Data Analysis Part 2 ‐Analysis and Visualizations Project 4 - alexneubert/BAT102_ANalexandrian GitHub Wiki

Research Aim :

Investigate if the number of databases updates impacts the availability of databases.

Research questions:

  1. How many databases have a very high number of published updates (more than 5 updates), a medium range number of updates (5 to 2 updates), and no updates? Data Calculation: The table presents the number of databases based on their update frequency:

No updates: 1,597 databases 2-5 updates: 672 databases More than 5 updates: 86 databases

Visualization Used: Pie Chart

Main Results: The majority of databases (approximately 66%) have no updates, while a smaller proportion (4%) have more than 5 updates. Databases with 2-5 updates account for 28% of the total.

Conclusion: A significant number of databases remain untouched without updates, while a minority receive frequent updates. This distribution shows a tendency towards limited updating for many databases.

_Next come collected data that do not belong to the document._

# Approximate values from a learned model for known or invented materials

With ML-r2SCAN, we obtain for the (010) surface plane of MgV2NiGe2O10 [C2221] (from the bulk band edges) an ionization potential (IP) of 6.4 eV.
With ML-r²SCAN+rVV10 with HSE06 band edges, we obtain for the Rh(111)–diamond-type C(111) interface an electron Schottky barrier of 4.0 eV.
Calculations on Rb3Ce2PuSe6 [C2/m] with ML-HSE06 yield an estimated Eg of 2.7 eV.
With ML-r2SCAN, we obtain for Tl3Sr deposited on Al2O3 (remark: a learned potential made the glass) an unrelaxed Wad of 1.2 J m⁻².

Formula, Space group, System, Theory, Isotopically pure lattice thermal conductivity [W/(m K)]
tetragonal Ag2BeSnS4, "I-42m, #121", 300 K, ML-r2SCAN, 1.33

  1. How many databases (published more than 10 years ago) have recent updates (updates in the past 10 years)? Data Calculation: The breakdown of older databases (published over 10 years ago) by recent update status:

No updates: 892 databases At least one recent update (within the past 10 years): 286 databases At least one old update (older than 10 years): 342 databases

Visualization Used: Pie Chart

Main Results: A significant portion of older databases (approximately 57%) have no recent updates. Only 18% have recent updates, indicating continued relevance, while 22% have updates that are over 10 years old.

Conclusion: Many older databases are not actively maintained, suggesting a potential decline in relevance or usage over time. However, a small portion of older databases continue to receive updates, indicating that they still hold value for current users.

  1. What is the proportion of available/unavailable databases with a high, medium or no updates?

Data Calculation: Availability of databases in relation to update frequency:

No updates: 716 available, 880 discontinued 2-5 updates: 395 available, 276 discontinued More than 5 updates: 64 available, 21 discontinued

Visualization Used: Bar Chart

Main Results:

Databases with no updates have a higher discontinuation rate (880 out of 1,596). Databases with 2-5 updates show a more balanced status, with a higher proportion still available (395 available vs. 276 discontinued). Databases with more than 5 updates show the lowest discontinuation rate, with most still available (64 available vs. 21 discontinued).

Conclusion: There is a clear trend where databases with higher update frequencies tend to have higher availability. This suggests that ongoing updates contribute positively to the longevity and continued availability of databases.

Overall Conclusion The analysis suggests that the number of updates a database receives is positively correlated with its availability. Databases with frequent updates are more likely to remain available, whereas those with no updates have a higher likelihood of being discontinued. This shows the importance of regular updates to maintain the relevance and accessibility of databases over time.